Introducing Kootenay Watershed Science

 In All

Kootenay Watershed Science (KWS) is officially the new name for the long-running North Kootenay Lake Water Monitoring Project (NKLWMP) to better represent the project’s main goal: monitoring Kootenay watersheds. 

KWS is working to fill the gap in hydrometric monitoring on small- to medium-sized watersheds in the West Kootenays to improve understanding and prediction of how these watersheds are going to behave in a changing climate, especially in conditions of extreme high and low precipitation.  An initiative with roots dating back to 2007, KWS began operating as a program under the Living Lakes Canada (LLC) umbrella in summer 2020. This program is supporting the Columbia Basin Water Monitoring Framework that is under development and provides quality-controlled data to the Columbia Basin Water Hub open source database, facilitated by LLC.

Winter Recap

Over the winter months, the KWS team conducted snow surveys for two high elevation snow survey sites.
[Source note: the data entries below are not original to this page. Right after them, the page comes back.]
First-principles data

| crystal | space group | system | theory | remark | result |
|---|---|---|---|---|---|
| VMoZn6 | P4/mmm | +2.4% biaxial strain in the (100) plane | PET-MAD-S 1.6 (machine-learned potential) | - | strain energy per atom 9.534 meV/atom; average in-plane stress (tensile positive) 4.570 GPa |
| La₂OSe₂ | P2₁/c, monoclinic | +1.6% biaxial strain in the (001) plane, other dimensions held | DFT-PBEsol | - | strain energy per atom 6.036 meV/atom; average in-plane stress (tensile positive) 2.531 GPa |
| Al₂CTe | R3m, rhombohedral | +1.5% shear strain between [1-100] and [0001] | rev-vdW-DF2 | - | strain energy per atom 0.310 meV/atom; τ 0.342 GPa |
| WReO₆ | P4/mmm, tetragonal | +3% biaxial strain in the (110) plane, other dimensions held | DFT-PBE | doubtful | strain energy per atom 38.36 meV/atom |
SevenNet-l3i5 (machine-learned potential) gives inverse Heusler Mn2RuSn [F-43m] (-1.5% biaxial strain in the (111) plane) a V/N of 15 Å^3/atom.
Calculated properties

| Compound | Symmetry | System | Functional | Remark | Result | experiment |
|---|---|---|---|---|---|---|
| In₂GaAl₂BAs₆ | P1 | P1 chemical order, 55% hetero-pairs | r2SCAN | - | formation enthalpy -0.3 eV/atom | - |
| InAl₆P₂As₅ | Imm2 | - | PET-OMAD-S (machine-learned potential) | - | Debye temperature derived from elastic moduli 362.6 K | - |
| Mg3Ga2O6 | R3m | - | MACE-MPA-0 (machine-learned potential) | without LO-TO splitting | ω_max(Γ) 615 cm⁻¹ | - |
| RhPdNi2Ge2 | P4mm | - | vdW-DF-cx | - | DOS within ~0.2 eV of E_F 0.398 states/eV per atom | - |
| Pd₆Si | P4/mmm | at 6 GPa | r²SCAN+SOC | - | DOS within ~0.2 eV of E_F 0.477 states/eV per atom | - |
| A-La₂O₃ | - | - | PBEsol | - | theoretical density 6.778 g cm⁻³; mean nearest-neighbour distance 2.419 Å; cell length a 3.906 Å; c-axis length 6.041 Å; average distance from the La site to its 7 nearest neighbors 2.509 Å | density 6.51 g/cm³ (hexagonal, X-ray), a = 3.938, c = 6.136 Å (hexagonal, precipitate in Ti alloy) |
| Na₂NiH₄ | I4/mmm | - | PET-OMat-S (machine-learned potential) | - | lowest q = 0 optical phonon frequency ν_opt (minus sign if imaginary) 169.3 cm⁻¹ | - |
| Ta₃Nb₄Co₆ | R3̄m | - | PBEsol | - | formation enthalpy -0.2 eV/atom | - |
| CdHg3Zn4S8 | P3m1 | - | SevenNet-0 (machine-learned potential) | - | Hill-averaged shear modulus G_H 18.66 GPa; Young's modulus (Voigt–Reuss–Hill average) 50.46 GPa; elastic modulus C11 81.90 GPa; elastic modulus C12 46.45 GPa; elastic modulus C13 38.34 GPa; elastic modulus C33 102.4 GPa | - |
| Pt₄MgGa₅ | Cm | uniaxially strained by +1% along [001] | MS-B86bl | - | DOS within ~0.2 eV of E_F 0.257 states/eV per atom | - |
| Ca₂PdIrIn | Pmmn | Pmmn chemical order, 100% hetero-pairs | PBEsol | - | DOS within ~0.4 eV of E_F 0.460 states/eV per atom; E − E(Pmmn order, 0% unlike pairs) 16.15 meV per atom | - |
| Co2Pd2Ni3 | Cm | +3% shear strain between [010] and [100] | r2SCAN | - | total magnetic moment per atom 1.0 μB/atom | - |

These surveys measure the Snow Water Equivalent (SWE) of the snowpack at high elevation, which enables calculations of how much water will be released into our streams as it melts. It is useful information to help  predict flooding, plan for spring runoffs, assess potential danger of floods, landslides and track changes in snowpack over time.

An overview of the KWS project and partner benefits was presented at Selkirk College’s virtual Bridging Silos conference that took place March 4 & 5 in the Day 2 session on the topic of ‘Bridging Silos through Local Partnerships: Reconceiving how local government, business, non-profits, and citizens can work together for effective climate action’.
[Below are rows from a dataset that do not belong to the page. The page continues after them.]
Calculated properties

## CHC(O)CF(O)O(a) → CHC(O)CFO(a) + O(a) on the Cu(111) facet
optB88-vdW//rev-vdW-DF2 results
remark: not checked against measurements
ΔE_rxn (species adsorbed separately): -0.55 eV

## a shorted capacitor of tetragonal (P42/nmc) ZrO2 (100) between Ti-ended TiN(111) electrodes, 8 cation planes thick, clamped to the polar phase's lattice, pseudocubic indices, fourfold axis in the plane along the polar phase's long axis, rock-salt TiN strained to fit the film, abrupt single-domain model
LDA on r2SCAN+rVV10 geometries results
remark: not checked against measurements; a band edge is near the Fermi level in r2SCAN+rVV10, so carriers may spill into the film
magnitude of the film's internal electric field along the surface normal: 0.0 MV/cm

## isolated slab with 6 metal-atom layers built from bulk ferroelectric Pca21 ZrO₂ in the (001) orientation, polar axis c, at -1.5% biaxial strain, with 1 × (OH⁻ added on the positive face and H⁺ added on the negative face) per 26 Å² cell
r2SCAN on r2SCAN+rVV10 geometries results
remark: not checked against measurements; rough, as the bare film leaves this phase
reaction energy ΔE per +/− charge pair deposited on the surfaces of the adsorbate-free slab, with H₂O as reactant (negative if downhill): -0.757 eV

Project partner Aquatic Informatics has included  KWS in their sponsorship program, the Ripple Effect. Aquarius is an analytics software program that is used by Water Survey Canada, BC Ministry of Environment, and monitoring agencies around the world. The software acquires, processes, models, and publishes environmental data in real-time. The software has a unique portfolio of capabilities for error detection, data cleansing and flagging, automatic bias corrections, and rating shift management. These automated procedures eliminate the majority of tedious manual data workup processes. By automating quality assurance and quality control activities, KWS now has greater confidence in sharing this information with researchers, local governments, and academic and educational partners such as Selkirk College’s Integrated Environmental Planning Program led by Alison Lutz.

The Selkirk students will learn about measuring flow using the salt dilution gauging methodology that is used on all of the KWS project’s streams. The method involves adding a small amount of salt to a stream and recording the change in conductivity of the stream over time as the salty water moves down the channel. By processing the recorded conductivity data, students can  calculate the flow in litres per second. This methodology is well-adapted for steep mountain streams where other methods are less reliable.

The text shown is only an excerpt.